**PROBLEMS TO SOLVE**
[A] List every kind of writing that the blog post on Cather and Bowen says Willa Cather wrote.
[B] According to the blog post on Cather and Bowen, which podcast conducted the Twitter summer read poll?
=== TEXT SEGMENT ===
NOTE: This post contains spoilers about the novel A Lost Lady
I’m incapable of turning down a good organized read these days. I’ve missed the group discussion dynamic, the “hive mind” of readers with varying degrees of expertise and experience. Discussing books together brings a lot more to the table. To be honest, it usually means I have to do less work. Let someone else think the thoughts and post them. I do my share, but I appreciate others who fill in the gaps. It’s a literary symbiotic relationship.
At the moment, I’m participating in two group reads: Willa Cather’s ‘A Lost Lady’ and Elizabeth Bowen’s ‘The House in Paris.’ These are two very different writers, making them easier to juggle. Cather’s prose is direct and straight-forward, meaningful but not particularly dense. Bowen is a modernist, her style multi-layered, requiring greater depth of study. I can read Cather quickly once through, skimming key passages again if I need to, and feel confident I’ve understood her meaning. Elizabeth Bowen requires much more heavy lifting. I read her chapters sometimes two and three times and there’s still a lot of room for interpretation.
I enjoy them both because they are so different. I read Cather for deeply-rooted, early-20th Century American stories with a narrow focus on specific American regions – mostly the Great Plains and Southwest. She largely writes about the immigrant experience and the dramas of everyday life. Though most of her writing could be classified as somewhat plain – by which I mean without adornment, easily understood – she’s capable of moments of lyrical and poetic beauty, most especially when she writes about the natural world.

I also love Cather because she was a literary badass, gender-fluid before we knew the term, opinionated and ambitious. A writer of short stories and novels, book reviews and non-fiction pieces, Willa Cather was the editor of a major periodical – McClure’s Magazine – credited with originating muckraking journalism, investigative reporting that goes after criminal activity and deceptive practices amongst the wealthy and powerful. There’s so much more I want to know about her.
I’ve finished reading both books, though in the case of Bowen that means I’ve finished passing the words in front of my eyes to find out what happens; with the discussion ongoing, there’s still a long way to go in understanding the nuances. The part of me that loves literary scholarship thrives on writers like Elizabeth Bowen. I could just read her novels for their surface stories, but that’s just not me.
I love a good literary dig. The problem is it can be tiring, one reason my ears perked up when I saw a Twitter summer read poll conducted by the bookish podcast The Mookse and the Gripes, which A Lost Lady won. I’ve read the novel before – last year, over my Great Cather Vacation Adventure in Red Cloud, NE – but I’m an unashamed re-reader. This isn’t a proper, in-depth discussion, it’s more about posting a few thoughts and quotes on Twitter, in advance of the podcast recording sometime this week. They wanted to generate interest and encourage readers to pick up Cather. So far I don’t see a full discussion happening, but the podcast will cover it in more depth with the help of reader comments on Twitter.
=== DATASET CONTENT ===
every other), and wrongly in 3 of the 11 that didn't. It was off by 78 K (16%; +58 K) in 18 lowest reported temperatures of growth, against 47 K for guessing, and by 267 K (50%; +255 K) in 8 of decomposition, or 126 K (24%; +37 K) with graphite, against 86 K. Temperatures outside 50 to 650 °C count as those ends, and without graphite 9 of the 15 precursors didn't decompose below 650 °C. Most of the processes that grew the metal burn the ligands of Ru, Rh or Ir, and none confirms the model's growth from a chloride, or of a silicide or an aluminide."], "members": [{"member": "W((CH3)3CN)2(N(CH3)2)2", "note": "Any metal from the precursor by itself grows at this compound face's rates, though it would soon cover the face, so such growth may be false. The precursor's carbon has no sink in the model's main runs, so any that stays shuts the face, and limits the growth by assumption. A lack of deposition by the precursor alone, or a window's upper end, is therefore no sign that it's stable. In the other limit, if its carbon can also become graphite with no barrier, which may be too easy, the precursor alone first goes on depositing at 625 °C in rev-vdW-DF2. Only bare C atoms and chains become graphite, so any other fragments can jam the face, and delay that by over 100 K. Near or below the simulated amounts of N* and Si*, DFT's layers rebuild the face or react, so their saturation is unsure, and a real face may go on reacting.", "rev-vdW-DF2": 0.0, "r²SCAN+rVV10": 0.0, "optB88-vdW": 0.0, "RPBE": 0.0}, {"member": "W(C6H6)2", "note": "The precursor's carbon has no sink in the model's main runs, so any that stays shuts the face, and limits the growth by assumption. A lack of deposition by the precursor alone, or a window's upper end, is therefore no sign that it's stable. In the other limit, if its carbon can also become graphite with no barrier, which may be too easy, the precursor alone first goes on depositing at 650 °C in rev-vdW-DF2. Only bare C atoms and chains become graphite, so any other fragments can jam the face, and delay that by over 100 K. At 50 to 225 °C in rev-vdW-DF2; 50 to 250 °C in r²SCAN+rVV10; 50 to 200 °C in optB88-vdW nothing grows, and C6H6 stays on its metal. It can leave only by way of the face, where its own layer's curve can raise it by more than its binding, so that may be false. In one cycle that delayed the growth by 75 K. Near or below the simulated amounts of Si*, DFT's layers rebuild the face or react, so their saturation is unsure, and a real face may go on reacting.", "rev-vdW-DF2": 0.0, "r²SCAN+rVV10": 0.0, "optB88-vdW": 0.0, "RPBE": 0.0}, {"member": "W(CH3)6", "note": "Any metal from the precursor by itself grows at this compound face's rates, though it would soon cover the face, so such growth may be false. The precursor's carbon has no sink in the model's main runs, so any that stays shuts the face, and limits the growth by assumption. A lack of deposition by the precursor alone, or a window's upper end, is therefore no sign that it's stable. In the other limit, if its carbon can also become graphite with no barrier, which may be too easy, the precursor alone first goes on depositing at 300 °C in rev-vdW-DF2. Only bare C atoms and chains become graphite, so any other fragments can jam the face, and delay that by over 100 K. Growth counts as self-limited at 300 to 650 °C in r²SCAN+rVV10, though it's unlimited at a lower temperature. Only thresholds tell the two apart, so it may still rise in step with the dose. Near or below the simulated amounts of CH* and Si*, DFT's layers rebuild the face or react, so their saturation is unsure, and a real face may go on reacting.", "rev-vdW-DF2": 0.0, "r²SCAN+rVV10": 0.0, "optB88-vdW": 0.0, "RPBE": 0.0}, {"member": "W(CO)6", "note": "Any metal from the precursor by itself grows at this compound face's rates, though it would soon cover the face, so such growth may be false. The precursor's carbon has no sink in the model's main runs, so any that stays shuts the face, and limits the growth by assumption. A lack of deposition by the precursor alone, or a window's upper end, is therefore no sign that it's stable. In the other limit, if its carbon can also become graphite with no barrier, which may be too easy, the precursor alone first goes on depositing at 250 °C in rev-vdW-DF2. Only bare C atoms and chains become graphite, so any other fragments can jam the face, and delay that by over 100 K. Near or below the simulated amounts of Si*, DFT's layers rebuild the face or react, so their saturation is unsure, and a real face may go on reacting.", "rev-vdW-DF2": 0.0, 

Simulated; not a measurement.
{"reaction": "MoO2Cl2(thf) → MoO2Cl2 + THF", "what": "Loss of thf from dichlorodioxo(tetrahydrofuran)molybdenum as a neutral molecule, in the gas", "ligands": {"thf": "tetrahydrofuran"}, "about": "Each species is calculated as one uncharged molecule in vacuum, in its lowest form found, whatever its form in a real solid, liquid or vapour. Molecules are chosen to fill series, and some have never been made.", "series": ["Loss of L from MoO2Cl2L as a neutral molecule, in the gas"], "method": {"program": "The DFT code, in Gaussian basis sets, with all electrons and scalar relativity (X2C).", "structures": "Shapes, conformers and spins were searched with the learned potential OrbMol-v2. The lowest few of each spin were then relaxed in PBE0-D3(BJ), which also gave the harmonic vibrations. That used x2c-TZVPPall on C and H, and the energies' basis on other atoms.", "energies": "Single points on those structures, each with a search for lower electronic states, in x2c-TZVPPall (quadruple zeta from K on) with added diffuse functions, and with no counterpoise correction. Open shells are unrestricted, and so is a singlet where that lowers it. Each species has the spin that is lowest in ωB97M-V, which is the main method. ωB97M(2) is a double hybrid.", "CCSD(T)": "On restricted Hartree–Fock orbitals, in x2c-TZVPPall, plus MP2's change on going to x2c-QZVPPall with added diffuse functions. Hf to Hg instead have cc-pwCVTZ-PP and cc-pwCVQZ-PP, with core potentials. The valence is correlated, with any shells just under it, and the rest is frozen. It isn't extrapolated to a complete basis.", "thermal_terms": "An ideal gas at 1 bar, of rigid rotors with PBE0-D3(BJ)'s unscaled harmonic vibrations. The entropy of modes under about 100 cm⁻¹ is damped by Grimme's formula. Only one conformer counts, so entropies and free energies of floppy molecules are rough. All the methods share these terms, and the spin–orbit shift.", "charges_and_bond_orders": "Intrinsic charges and spin populations come from the DFT code's own form of intrinsic atomic orbitals, and bond orders are Wiberg–Mayer indices in similar orbitals.", "spin_orbit_coupling": "Its shift is that of self-consistent two-component PBE0, in a triple-zeta basis with spin–orbit core potentials on heavy atoms. A light degenerate radical has its first-order lowering instead, and a free F, Cl or Br atom has its hydride's shift plus that lowering (an atom's from the DFT code's built-in PBE atom)."}, "check_against_measurements": "On 25 measured binding enthalpies of neutral ligands (mostly CO on transition metals, and amines and ethers on group 13), ωB97M-V is off by a mean of 13 kJ/mol (12%), and misses the marks that were set beforehand. Its changes between like molecules are 52% off, and 23 of the 27 clear ones have the right sign. The other methods' mean errors are PBE0-D3(BJ) 14% (a miss), r²SCAN-D4 17% (a miss), ωB97M(2) 27% (a miss), CCSD(T) 9.9% on 18. CCSD(T)'s leaves out 2 cases with a free Cu atom or opposed spins, withheld by a rule made after this check showed that such values can be far off.", "check_of_the_search": "Of 139 random reactions that were searched again, with 2.5 times the effort and other random starts, 0 of 263 species and 2 of 32 saddles came out over 4 kJ/mol lower. The largest fall in a barrier was 41 kJ/mol (13%). The reaction enthalpies moved by a mean of 0.1 kJ/mol (0.04%). That leaves out 1 whose repeat hadn't ended.", "products_less_reactants": {"enthalpy_at_298_K_kJ_per_mol": {"ωB97M-V": 53.8, "PBE0-D3(BJ)": 46.8, "r²SCAN-D4": 48.1, "ωB97M(2)": 58.2, "CCSD(T)": 59.5}, "agreement": "The 5 values agree on its sign. They span 13 kJ/mol, or 24% of ωB97M-V's.", "its_parts_kJ_per_mol": {"ωB97M-V electronic energy": 61.5, "spin–orbit shift": 0.0, "PBE0-D3(BJ) zero-point energy": -6.4, "heating to 298 K": -1.2}, "PBE0-D3(BJ)_entropy_at_298_K_J_per_mol_K": 163, "ωB97M-V_Gibbs_energy_at_1_bar_kJ_per_mol": {"298 K": 5, "500 K": -30, "700 K": -65}, "D3(BJ)_dispersion's_part_of_PBE0's_value_kJ_per_mol": 20.0}, "the_broken_bond_in_PBE0-D3(BJ)": {"ligand": "thf", "distances_Å": {"Mo–O": 2.408}, "bond_order": 0.16, "relaxed_force_constant_N_per_m": 42, "ligand's_intrinsic_charge_e": 0.09, "ligand's_Bader_charge_e": 0.05, "electronic_energy_to_part_the_unrelaxed_fragments_kJ_per_mol": 84, "their_relaxation_afterwards_kJ_per_mol": {"the rest": -27, "the ligand": -2}}, "ceilings_on_the_rate": {"method": "A rough ceiling, as no path was searched: the equilibrium constant, times the rate at which the two products would rejoin if every collision of hard spheres 5 Å across did so, and at most kT/h. A barrier to rejoining, a change of spin or the need to line up makes the real rate lower, perhaps by powers of ten. It's the forward rate alone, in the high-pressure limit, so a small molecule at a reactor's pressure can be far slower, and a surface far faster. The rates aren't checked against measurements, and an error of 10 kJ/mol changes one 8-fold at 300 °C. The methods share their entropies, whose error can be tenfold too, and isn't in the spread.", "200 °C": {"log10_of_the_rate_per_s": {"ωB97M-V": 12.5, "PBE0-D3(BJ)": 13.0, "r²SCAN-D4": 13.0, "ωB97M(2)": 12.0, "CCSD(T)": 11.9}, "spread_across_methods_in_powers_of_ten": 1.1, "at the cap that kT/h sets": ["PBE0-D3(BJ)", "r²SCAN-D4"], "in_ωB97M-V": {"set_by": "the products' parting", "ΔH_kJ_per_mol": 51, "log10_of_the_prefactor_of_exp(−ΔH/RT)_per_s": 18.2}}, "300 °C": {"log10_of_the_rate_per_s": {"ωB97M-V": 13.1, "PBE0-D3(BJ)": 13.1, "r²SCAN-D4": 13.1, "ωB97M(2)": 13.1, "CCSD(T)": 13.1}, "spread_across_methods_in_powers_of_ten": 0.0, "at the cap that kT/h sets": ["ωB97M-V", "PBE0-D3(BJ)", "r²SCAN-D4", "ωB97M(2)"]}, "400 °C": "In every method it's at the cap that kT/h sets, 10^13.1 per s, so the energies don't limit it."}, "species": [{"species": "MoO2Cl2(thf)", "name": "dichlorodioxo(tetrahydrofuran)molybdenum", "formula": "C4H8Cl2MoO3", "spin": "singlet", "starts_relaxed": {"by the learned potential": 40, "by DFT, until clearly higher": 4}, "in_PBE0-D3(BJ)": {"bonds_to_the_centre": [{"ligand": "O", "count": 2, "distances_Å": {"Mo–O": 1.664}, "bond_order": 1.86, "relaxed_force_constant_N_per_m": 851, "ligand's_intrinsic_charge_e": -0.48}, {"ligand": "Cl", "count": 2, "distances_Å": {"Mo–Cl": 2.284}, "bond_order": 0.77, "relaxed_force_constant_N_per_m": 228, "ligand's_intrinsic_charge_e": -0.38}, {"ligand": "thf", "count": 1, "distances_Å": {"Mo–O": 2.408}, "bond_order": 0.16, "relaxed_force_constant_N_per_m": 42, "ligand's_intrinsic_charge_e": 0.09}], "angles_degrees": {"Cl–Mo–Cl": [124], "Cl–Mo–O": [78, 79, 99, 113, 114], "O–Mo–O": [82, 104, 174]}, "centre's_charge_e": {"intrinsic": 1.58, "Bader": 2.53}, "dipole_moment_D": 5.38, "highest_filled_level_eV": -8.67, "orbital_gap_eV": 5.77, "zero_point_energy_kJ_per_mol": 338.4, "entropy_at_298_K_J_per_mol_K": 472, "strongest_harmonic_infrared_bands_[cm⁻¹,km/mol]": [[427, 147], [943, 125], [1020, 204], [1061, 116], [1098, 65]], "atoms_Å": "Mo 0.000 0.000 0.000; O 0.418 -1.595 -0.220; O -0.583 0.053 1.556; Cl 1.787 1.400 0.248; Cl -1.925 0.566 -1.103; C 1.233 -0.503 -4.474; C 1.549 0.995 -4.309; C 0.820 1.378 -3.033; O 0.796 0.173 -2.266; C 0.489 -0.874 -3.194; H 2.149 -1.083 -4.577; H 0.617 -0.701 -5.351; H 2.621 1.150 -4.191; H 1.215 1.593 -5.155; H 1.321 2.137 -2.436; H -0.211 1.692 -3.229; H -0.594 -0.898 -3.347; H 0.805 -1.809 -2.739"}}, {"species": "MoO2Cl2", "name": "dichlorodioxomolybdenum", "formula": "Cl2MoO2", "spin": "singlet", "starts_relaxed": {"by the learned potential": 16, "by DFT, until clearly higher": 3}, "in_PBE0-D3(BJ)": {"bonds_to_the_centre": [{"ligand": "O", "count": 2, "distances_Å": {"Mo–O": 1.66}, "bond_order": 1.88, "relaxed_force_constant_N_per_m": 878, "ligand's_intrinsic_charge_e": -0.46}, {"ligand": "Cl", "count": 2, "distances_Å": {"Mo–Cl": 2.246}, "bond_order": 0.85, "relaxed_force_constant_N_per_m": 282, "ligand's_intrinsic_charge_e": -0.33}], "angles_degrees": {"Cl–Mo–Cl": [111], "Cl–Mo–O": [110], "O–Mo–O": [107]}, "centre's_charge_e": {"intrinsic": 1.57, "Bader": 2.49}, "dipole_moment_D": 1.17, "highest_filled_level_eV": -9.98, "orbital_gap_eV": 6.18, "zero_point_energy_kJ_per_mol": 24.6, "entropy_at_298_K_J_per_mol_K": 338, "strongest_harmonic_infrared_bands_[cm⁻¹,km/mol]": [[243, 3], [447, 30], [462, 118], [1036, 182], [1073, 121]], "atoms_Å": "Mo 0.000 0.000 0.000; O -0.266 -1.165 -1.152; O -1.480 0.655 0.369; Cl 0.886 -0.942 1.836; Cl 1.343 1.594 -0.836"}}, {"species": "THF", "name": "tetrahydrofuran", "formula": "C4H8O", "smiles": "C1CCOC1", "spin": "singlet"}], "run_times": ["search over shapes, conformers and spins, with the learned potential OrbMol-v2, 3 runs (5 to 18 atoms): 15 to 97 s each on 4 vCPUs (AMD EPYC).", "PBE0-D3(BJ) relaxations and vibrations, in the DFT code (18 atoms): 499 s on 8 vCPUs (AMD EPYC).", "single points in four functionals, with PBE0's charges and bond orders, in the DFT code (18 atoms): 203 s on 8 vCPUs (AMD EPYC).", "PBE0-D3(BJ) relaxations and vibrations, in the DFT code, 2 runs (5 to 13 atoms): 22 to 180 s each on 4 vCPUs (AMD EPYC).", "single points in four functionals, with PBE0's charges and bond orders, in the DFT code, 2 runs (5 to 13 atoms): 33 to 46 s each on 4 vCPUs (AMD EPYC).", "PBE0 single points without and with spin–orbit coupling, in the DFT code (18 atoms): 30 s on 8 vCPUs (AMD EPYC).", "CCSD(T) in a triple-zeta basis, and MP2 in a quadruple-zeta one, in the DFT code (18 atoms): 591 s on 32 vCPUs (AMD EPYC).", "PBE0 single points without and with spin–orbit coupling, in the DFT code, 2 runs (5 to 13 atoms): 5 to 7 s each on 4 vCPUs (AMD EPYC).", "CCSD(T) in a triple-zeta basis, and MP2 in a quadruple-zeta one, in the DFT code (5 atoms): 23 s on 8 vCPUs (AMD EPYC).", "CCSD(T) in a triple-zeta basis, and MP2 in a quadruple-zeta one, in the DFT code (13 atoms): 18 s on 16 vCPUs (AMD EPYC).", "PBE0-D3(BJ) single points of the two unrelaxed fragments, in the DFT code (5 atoms): 13 s on 8 vCPUs (AMD EPYC)."]}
===
**RESULTS IN ORDER**
[A]
- Short stories
- Novels
- Book reviews
- Non-fiction pieces

[B] The Mookse and the Gripes